DIRECTIONS>
Among the entries that follow, find every line with the word "formation" and list it.

*** Opening PROVIDED DATA ***

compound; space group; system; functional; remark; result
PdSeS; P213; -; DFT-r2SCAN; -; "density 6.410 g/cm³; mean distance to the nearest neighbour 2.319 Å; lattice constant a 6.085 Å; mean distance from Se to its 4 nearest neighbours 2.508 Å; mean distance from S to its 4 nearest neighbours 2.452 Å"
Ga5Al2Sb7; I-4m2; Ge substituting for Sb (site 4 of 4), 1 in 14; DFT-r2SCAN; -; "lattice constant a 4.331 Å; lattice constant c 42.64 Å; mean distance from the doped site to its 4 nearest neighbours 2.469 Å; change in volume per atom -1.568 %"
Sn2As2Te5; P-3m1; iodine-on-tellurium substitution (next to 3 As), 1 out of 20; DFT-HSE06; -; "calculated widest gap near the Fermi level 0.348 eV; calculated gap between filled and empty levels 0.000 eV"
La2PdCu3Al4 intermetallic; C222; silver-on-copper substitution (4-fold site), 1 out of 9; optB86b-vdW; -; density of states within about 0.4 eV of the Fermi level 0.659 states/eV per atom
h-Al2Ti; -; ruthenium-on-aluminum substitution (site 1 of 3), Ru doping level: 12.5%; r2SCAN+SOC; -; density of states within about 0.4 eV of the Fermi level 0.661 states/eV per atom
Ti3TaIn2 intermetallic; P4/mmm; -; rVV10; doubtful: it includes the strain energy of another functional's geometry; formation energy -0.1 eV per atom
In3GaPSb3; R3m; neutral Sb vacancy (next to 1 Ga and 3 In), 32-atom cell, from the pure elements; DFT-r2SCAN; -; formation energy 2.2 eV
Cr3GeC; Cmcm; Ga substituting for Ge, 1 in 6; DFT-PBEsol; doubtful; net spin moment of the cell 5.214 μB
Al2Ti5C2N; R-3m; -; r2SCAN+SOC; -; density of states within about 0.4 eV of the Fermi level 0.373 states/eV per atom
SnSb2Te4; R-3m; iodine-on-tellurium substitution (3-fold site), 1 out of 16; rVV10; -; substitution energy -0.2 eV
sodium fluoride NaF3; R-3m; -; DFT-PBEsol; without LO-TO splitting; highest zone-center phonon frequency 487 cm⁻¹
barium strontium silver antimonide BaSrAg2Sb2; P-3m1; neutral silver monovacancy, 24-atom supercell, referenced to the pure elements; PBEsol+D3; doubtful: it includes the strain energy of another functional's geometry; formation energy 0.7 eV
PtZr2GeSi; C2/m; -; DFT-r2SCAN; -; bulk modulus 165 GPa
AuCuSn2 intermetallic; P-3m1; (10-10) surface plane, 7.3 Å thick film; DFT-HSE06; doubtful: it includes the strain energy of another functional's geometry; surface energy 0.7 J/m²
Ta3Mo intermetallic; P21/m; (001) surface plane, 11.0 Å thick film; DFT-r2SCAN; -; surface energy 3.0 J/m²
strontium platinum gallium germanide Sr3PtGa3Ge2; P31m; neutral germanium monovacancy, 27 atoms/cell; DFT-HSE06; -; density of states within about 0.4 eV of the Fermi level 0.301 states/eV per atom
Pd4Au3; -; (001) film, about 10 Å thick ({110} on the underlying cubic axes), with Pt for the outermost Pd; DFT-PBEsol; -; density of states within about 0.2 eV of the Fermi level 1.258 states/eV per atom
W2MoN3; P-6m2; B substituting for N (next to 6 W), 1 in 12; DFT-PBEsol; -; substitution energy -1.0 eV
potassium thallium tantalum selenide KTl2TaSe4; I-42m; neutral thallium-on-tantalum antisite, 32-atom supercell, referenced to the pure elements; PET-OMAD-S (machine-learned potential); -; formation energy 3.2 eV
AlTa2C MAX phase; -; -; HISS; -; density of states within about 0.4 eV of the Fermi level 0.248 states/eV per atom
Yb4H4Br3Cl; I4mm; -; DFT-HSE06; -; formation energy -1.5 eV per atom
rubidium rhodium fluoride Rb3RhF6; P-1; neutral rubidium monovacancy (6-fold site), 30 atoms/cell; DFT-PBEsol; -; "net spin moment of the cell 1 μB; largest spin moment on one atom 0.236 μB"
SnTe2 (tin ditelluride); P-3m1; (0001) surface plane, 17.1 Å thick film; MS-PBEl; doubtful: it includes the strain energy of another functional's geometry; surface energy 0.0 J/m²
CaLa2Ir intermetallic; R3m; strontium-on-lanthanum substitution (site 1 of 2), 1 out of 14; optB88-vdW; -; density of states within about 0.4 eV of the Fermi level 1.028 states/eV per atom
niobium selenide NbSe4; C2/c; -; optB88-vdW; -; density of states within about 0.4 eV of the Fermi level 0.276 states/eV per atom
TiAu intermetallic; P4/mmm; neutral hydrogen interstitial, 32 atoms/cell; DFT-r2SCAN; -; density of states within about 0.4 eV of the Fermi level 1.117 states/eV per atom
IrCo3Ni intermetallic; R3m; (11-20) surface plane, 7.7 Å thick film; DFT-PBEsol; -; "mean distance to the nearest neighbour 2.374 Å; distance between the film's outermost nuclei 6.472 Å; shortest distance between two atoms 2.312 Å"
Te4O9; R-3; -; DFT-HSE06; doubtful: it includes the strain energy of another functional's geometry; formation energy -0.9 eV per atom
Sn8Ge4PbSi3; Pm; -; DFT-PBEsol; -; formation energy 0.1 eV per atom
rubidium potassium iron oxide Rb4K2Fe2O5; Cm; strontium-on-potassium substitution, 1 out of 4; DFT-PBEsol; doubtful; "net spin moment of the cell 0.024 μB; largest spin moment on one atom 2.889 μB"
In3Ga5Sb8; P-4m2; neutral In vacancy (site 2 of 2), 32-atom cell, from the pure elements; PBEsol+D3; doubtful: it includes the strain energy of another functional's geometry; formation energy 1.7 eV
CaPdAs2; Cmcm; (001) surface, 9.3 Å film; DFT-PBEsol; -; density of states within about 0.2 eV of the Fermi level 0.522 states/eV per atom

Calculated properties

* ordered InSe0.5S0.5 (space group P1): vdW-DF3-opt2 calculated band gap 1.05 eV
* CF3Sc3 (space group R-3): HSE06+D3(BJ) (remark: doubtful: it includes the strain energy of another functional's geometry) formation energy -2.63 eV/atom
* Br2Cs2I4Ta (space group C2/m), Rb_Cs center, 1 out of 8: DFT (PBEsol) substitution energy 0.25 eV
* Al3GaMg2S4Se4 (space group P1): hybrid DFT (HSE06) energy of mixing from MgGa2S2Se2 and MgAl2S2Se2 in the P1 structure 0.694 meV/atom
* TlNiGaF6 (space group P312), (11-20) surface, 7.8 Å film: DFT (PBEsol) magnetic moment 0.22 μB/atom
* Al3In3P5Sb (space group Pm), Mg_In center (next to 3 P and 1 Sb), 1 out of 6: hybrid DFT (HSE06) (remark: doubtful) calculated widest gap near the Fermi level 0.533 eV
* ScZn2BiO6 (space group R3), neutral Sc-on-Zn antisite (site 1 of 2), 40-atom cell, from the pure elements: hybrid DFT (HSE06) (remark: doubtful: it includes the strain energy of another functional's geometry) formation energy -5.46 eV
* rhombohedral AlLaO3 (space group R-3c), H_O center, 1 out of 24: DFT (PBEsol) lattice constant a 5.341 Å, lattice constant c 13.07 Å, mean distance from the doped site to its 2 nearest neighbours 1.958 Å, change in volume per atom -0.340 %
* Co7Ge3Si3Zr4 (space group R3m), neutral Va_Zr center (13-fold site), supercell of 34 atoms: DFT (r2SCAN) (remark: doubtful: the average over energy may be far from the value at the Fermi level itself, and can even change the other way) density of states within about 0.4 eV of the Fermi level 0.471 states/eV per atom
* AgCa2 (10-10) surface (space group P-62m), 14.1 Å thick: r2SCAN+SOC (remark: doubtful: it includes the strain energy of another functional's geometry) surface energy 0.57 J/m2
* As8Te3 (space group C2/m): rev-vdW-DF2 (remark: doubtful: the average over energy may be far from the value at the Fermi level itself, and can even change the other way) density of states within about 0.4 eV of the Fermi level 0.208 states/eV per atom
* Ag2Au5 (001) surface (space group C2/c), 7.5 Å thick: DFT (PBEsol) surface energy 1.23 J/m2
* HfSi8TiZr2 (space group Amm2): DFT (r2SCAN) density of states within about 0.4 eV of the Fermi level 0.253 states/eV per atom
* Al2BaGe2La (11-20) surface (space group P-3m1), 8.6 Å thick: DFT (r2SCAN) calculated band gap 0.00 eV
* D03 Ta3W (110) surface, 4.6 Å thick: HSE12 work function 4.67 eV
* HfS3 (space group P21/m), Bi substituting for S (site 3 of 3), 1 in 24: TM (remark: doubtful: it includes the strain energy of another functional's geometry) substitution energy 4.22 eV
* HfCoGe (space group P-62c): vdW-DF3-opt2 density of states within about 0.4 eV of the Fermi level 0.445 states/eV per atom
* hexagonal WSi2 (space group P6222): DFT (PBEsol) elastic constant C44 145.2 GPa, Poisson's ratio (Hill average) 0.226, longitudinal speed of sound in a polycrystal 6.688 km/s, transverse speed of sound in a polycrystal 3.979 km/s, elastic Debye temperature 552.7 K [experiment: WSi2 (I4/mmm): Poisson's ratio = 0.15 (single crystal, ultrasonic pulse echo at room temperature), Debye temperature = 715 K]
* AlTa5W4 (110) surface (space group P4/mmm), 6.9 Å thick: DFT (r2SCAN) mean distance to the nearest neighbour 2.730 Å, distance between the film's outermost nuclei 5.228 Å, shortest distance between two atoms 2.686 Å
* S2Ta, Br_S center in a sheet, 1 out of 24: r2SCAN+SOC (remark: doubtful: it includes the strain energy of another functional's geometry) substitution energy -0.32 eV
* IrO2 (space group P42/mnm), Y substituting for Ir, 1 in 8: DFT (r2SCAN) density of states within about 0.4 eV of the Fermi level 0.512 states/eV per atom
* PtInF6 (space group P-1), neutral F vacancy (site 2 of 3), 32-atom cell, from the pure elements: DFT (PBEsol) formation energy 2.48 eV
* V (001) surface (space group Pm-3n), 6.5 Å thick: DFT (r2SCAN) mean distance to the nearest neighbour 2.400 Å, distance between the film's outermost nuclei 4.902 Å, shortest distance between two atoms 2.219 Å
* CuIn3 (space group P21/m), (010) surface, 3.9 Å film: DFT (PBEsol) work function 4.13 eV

*** Closing PROVIDED DATA ***

WRITTEN SOLUTION>
Ti3TaIn2 intermetallic; P4/mmm; -; rVV10; doubtful: it includes the strain energy of another functional's geometry; formation energy -0.1 eV per atom
In3GaPSb3; R3m; neutral Sb vacancy (next to 1 Ga and 3 In), 32-atom cell, from the pure elements; DFT-r2SCAN; -; formation energy 2.2 eV
barium strontium silver antimonide BaSrAg2Sb2; P-3m1; neutral silver monovacancy, 24-atom supercell, referenced to the pure elements; PBEsol+D3; doubtful: it includes the strain energy of another functional's geometry; formation energy 0.7 eV
potassium thallium tantalum selenide KTl2TaSe4; I-42m; neutral thallium-on-tantalum antisite, 32-atom supercell, referenced to the pure elements; PET-OMAD-S (machine-learned potential); -; formation energy 3.2 eV
Yb4H4Br3Cl; I4mm; -; DFT-HSE06; -; formation energy -1.5 eV per atom
Te4O9; R-3; -; DFT-HSE06; doubtful: it includes the strain energy of another functional's geometry; formation energy -0.9 eV per atom
Sn8Ge4PbSi3; Pm; -; DFT-PBEsol; -; formation energy 0.1 eV per atom
In3Ga5Sb8; P-4m2; neutral In vacancy (site 2 of 2), 32-atom cell, from the pure elements; PBEsol+D3; doubtful: it includes the strain energy of another functional's geometry; formation energy 1.7 eV
* CF3Sc3 (space group R-3): HSE06+D3(BJ) (remark: doubtful: it includes the strain energy of another functional's geometry) formation energy -2.63 eV/atom
* ScZn2BiO6 (space group R3), neutral Sc-on-Zn antisite (site 1 of 2), 40-atom cell, from the pure elements: hybrid DFT (HSE06) (remark: doubtful: it includes the strain energy of another functional's geometry) formation energy -5.46 eV
* PtInF6 (space group P-1), neutral F vacancy (site 2 of 3), 32-atom cell, from the pure elements: DFT (PBEsol) formation energy 2.48 eV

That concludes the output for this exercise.